This is a public service announcement from AWC. Please, let us save you time, money, and disappointment. There are certain things in life you’re better off hearing about, than seeing. For example, someone accidentally shooting themselves, a bad case of food poisoning, or the new movie, The Gunman.
There it was in living color, larger than life on the big screen. The words came right out of the mouth of Sean Penn himself in one of the most anticipated films of 2015.
“I did some bad things. I did some bad things.” Yeah you did, Sean. The Gunman is definitely one of them.
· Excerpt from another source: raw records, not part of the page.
Calculated properties

Calculations on In on Si's site with added H near the interface of HfO2/SiO2 on Si0.75Ge0.25(001) strained to Si (d = 3.0 Å into Si₀.₇₅Ge₀.₂₅, measured from interface 1 (SiO₂ on the upper (001) face of Si₀.₇₅Ge₀.₂₅)) with r²SCAN (remark: one site in one model; not checked against measurements) yield a hydrogen binding energy (positive when bound, relative to the free atom) for a charge-conserving reaction at q = 0 of 2.10 eV, a H BE w.r.t. isolated atom (Fermi level at Si₀.₇₅Ge₀.₂₅ VB maximum, positive = bound) of 2.10 eV, a BE w.r.t. free H atom (positive = bound, midgap E_F in Si₀.₇₅Ge₀.₂₅) of 1.89 eV and a BE w.r.t. free H atom (positive = bound, E_F at Si₀.₇₅Ge₀.₂₅ CB edge) of 1.61 eV.

With PBEsol, we obtain for TiP-type HfAs (space group P6₃/mmc) (cell and coordinates from the r²SCAN meta-GGA) a (ρ₀λ)_a, constant mean free path of 25.1 ×10⁻¹⁶ Ω m², a product of bulk resistivity and electron mean free path for current along c, with constant mean free path of 40.7 ×10⁻¹⁶ Ω m² and a ρλ product (constant mean free path, from the direction-averaged conductivity) of 28.8 ×10⁻¹⁶ Ω m².

With PBEsol, we obtain for Ru segregated at the Σ3 (112)[11̄0] symmetric tilt grain boundary in fcc Cu (solute coverage of one atom per 0.63 nm²) (remark: the same calculation in r2SCAN missed its lab check) an E_seg at the most favorable segregation site, relative to a substitutional site in bulk Cu (negative if bound) of -0.08 eV.

With r²SCAN, we obtain for an O atom (bonded to 2 In and 2 Zn; to 2 In and 1 Zn without the defect; 3.17 Å from the defect) at interstitial H (charge +1; as a hydroxyl; nearest metals In at 2.6 Å, Zn at 2.7 Å, Zn at 2.7 Å, Zn at 2.7 Å and Ga at 3.3 Å) in InGaZnO₄ in a low-density amorphous state at 5.24 g/cm³ (remark: not checked against measurements; a learned potential made the glass; without the cell's charged background, about 0.2 eV higher per unit of positive charge; with the core hole its sign may differ) an O 1s BE shift (initial state only) vs. mean O BE of the defect-free film of -0.15 eV and an initial-state O 1s core-level binding energy shift relative to the same atom in the defect-free structure of 0.19 eV.

With r²SCAN+rVV10, we obtain for the reaction TiCl4 → TiCl3* + Cl* (dissociative adsorption) on bare Ru(0001) (1.01 nm² cell) (remark: this method missed its lab check on barriers; a higher saddle may lie on the way; other bonds change too; the saddle covers only a later part of the step) an activation barrier relative to the adsorbed state of 0.19 eV, a TS energy vs. separated reactants of -3.34 eV and a barrier for the reverse reaction of 0.16 eV.

With r²SCAN, we obtain for oxygen at the coincidence-lattice interface of iridium (111) with the nitrogen-terminated (0001) face of WC-type TaN (area per solute 1.02 nm², supercell with 16:13 surface cells, rotation angle 13.9°, in-plane strains in TaN of 2.7% and 2.7%) (remark: not checked against measurements; an idealized interface, with no sites tried inside the TaN; the fracture surfaces are metastable; the host has moments that may be an artifact) a ΔE_seg (free surface) for a solute moving from a bulk Ir substitutional site onto the Ir fracture surface, negative if bound of -4.02 eV.

With HSE06+D3(BJ)//r²SCAN+rVV10, we obtain for Al_2 on clean GaAs(110) (most stable configuration found, no reaction with the surface) (remark: the same calculation in r2SCAN+rVV10 missed its lab check; the flat form isn't level) a binding energy per atom relative to isolated adatoms (positive = bound) of 0.31 eV, an energy to remove one atom from the cluster as an isolated adatom of 0.63 eV and a per-atom atomization energy of the supported cluster, to free atoms and the bare surface of 2.62 eV.

Calculations on initially bare amorphous HfO2, after adsorbing 5.0 HF per nm² (1.20 nm² cell) with r²SCAN+rVV10 (remark: a rebuilt layer, which a real surface needn't reach; one patch of a glass that a learned potential made) yield a mean Bader charge before modification of surface O bonded to 1 H of the added atoms of -1.29 e, a ⟨q_Bader⟩ after modification, surface O coordinated by 1 added H of -1.29 e, a d_bb(O–Hf), mean over intact back bonds, before modification, surface O bonded to 1 added H of 2.044 Å and a mean bond distance from surface O carrying 1 added H to its back-bonded Hf neighbors, intact bonds, after modification of 2.201 Å.

Calculations on the reaction O-H* + MoO2Cl2 → O-MoO2Cl* + HCl at a full inhibitor layer of butylphosphonic acid (bound by BuPO3H2 + OH* → PC4H10O3* + H2O; 0.7 per nm²) on methylated amorphous SiO₂ with 2.8 Si-CH₃/nm² and 1.4 OH/nm² (model of SiOCH) (1.45 nm² surface unit cell, gas-phase pressure of 10 Pa) with transition-state theory on ωB97M-V//r²SCAN+rVV10 (remark: not checked against measurements; an unconfirmed saddle; one patch of a glass that a learned potential made; the separated products may be too high; the slab may have a lower form; with estimated vibrations) yield a log10 of the site-normalised net rate (s⁻¹) at 250 °C, parallel reactions not considered of -8.3, a log10 of the site-normalised net rate (s⁻¹) at 400 °C, parallel reactions not considered of -6.5 and a log10 of the site-normalised net rate (s⁻¹) at 550 °C, parallel reactions not considered of -5.3.

With LC-ωPBE, we obtain for a Si dangling bond (backed by three Si, a centre of the Pb family) near the interface of SiO2 on Si0.75Ge0.25(110) strained to Si (0.9 Å into the Si0.75Ge0.25 from interface 1, total charge 0, reaction: Si• + H2 → Si-H + H) (remark: one path at one site in one model; the released atom ends up bonded, not free; the products have a lower arrangement; the same calculation in HSE06 missed its lab check) an E_FS relative to neutral DB + H₂(g) of 0.41 eV.

With LDA, we obtain for Nd-doped, O-deficient tetragonal ZrO₂ (P42/nmc) with Nd on 6.25% of cation sites and compensating vacancies on 1.56% of O sites (lattice-matched to the polar phase's (111) plane under 0% biaxial strain, own minimum-energy orientation, cation disorder from a single Zr₃₀Nd₂O₆₃ SQS) (remark: not checked against measurements) a mean high-frequency relative permittivity of 5.52.

With ωB97M-V//r²SCAN+rVV10, we obtain for the reaction Ti* + F* + HCl(g) → TiCl* + HF(g) at a top Ti atom (originally bonded to 4 O and 2 F) on fluorinated anatase TiO₂(101) at 10.3 F/nm² (periodic surface cell, 1.16 nm² in area) (remark: not checked against measurements) a reaction energy for uptake of the ligand of 0.24 eV.

Calculations on the reaction [C6H6N]* + MoOF4 → F* + [C6H6N]MoOF3 at a full inhibitor layer of aniline (bound by aniline + OH* → C6H6N* + H2O; 4.5 per nm²) on amorphous Al2O3 with 7.2 OH per nm² (1.11 nm² cell) with HSE06-D3(BJ)//r²SCAN+rVV10 (remark: not checked against measurements; from a constrained structure, not a true saddle; one patch of a glass that a learned potential made; the slab has a lower form; the top may be a constrained point on the way into the layer) yield an apparent activation energy relative to the separated reactants of 0.47 eV.

Calculations on the reaction Mo(C6H6)(CO)3(g) + 3/4 CH3CH(CH3)OH(g) → Mo(s) + 5/4 C6H6(g) + 3/4 CH3C(CH3)O(g) + 3/2 CO2(g) with rev-vdW-DF2 (remark: this method missed its lab check, putting depositions too far uphill) yield a reaction energy (electronic) of -0.81 eV, a Δ_rG at 200 °C, p_i = 1 bar for every gas of -1.91 eV, a Δ_rG at 300 °C, p_i = 1 bar for every gas of -2.12 eV and a Δ_rG at 400 °C, p_i = 1 bar for every gas of -2.34 eV.

With DD-r²SCAN, we obtain for the Va_Sn–Va_O pair in rutile stannic oxide (space group P4₂/mnm) (energetically preferred configuration in each charge state) (remark: not checked against measurements) a charge-state transition level (-1/-2) referenced to the VBM of 2.63 eV, a pressure coefficient of the (-1/-2) transition level relative to the valence band maximum of 4 meV/GPa and a pressure coefficient of E_C − ε(-1/-2) of 50 meV/GPa.

With r²SCAN, we obtain for wurtzite ZnO with Cd on 50% of the cation sites (stress-free, one quasi-random Zn24Cd24O48 cell, single domain) (remark: not checked against measurements; the gap is narrow, which makes responses unsure) an e33 piezoelectric coefficient of 1.53 C/m2, an e31 piezoelectric coefficient of -0.62 C/m2, an e15 piezoelectric coefficient of -0.51 C/m2 and an e31,f of -1.67 C/m2.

In the film, the real-life anti-gunner Penn plays a former Special Forces soldier, Jim Terrier. On assignment in the Congo, he is the sniper ordered by his colleague, Felix, to assassinate the Minister of Mining. After the kill, Terrier must exit the continent immediately, leaving behind his love, Annie. All along, Felix wanted her and gets Annie to be his wife.
8 years later, Terrier returns to the Congo as a humanitarian. Rebels try to kill him. This leads him to run around the world in a cat and mouse game trying to find out who wants him dead. To make matters worse, Jim Terrier suffers from guilt, blurred vision, PTSD, flashbacks, memory loss, amyloid plaque buildup on his brain, and more. Halfway into the film, there’s a good chance you’ll be thinking everyone involved with The Gunman probably does, too.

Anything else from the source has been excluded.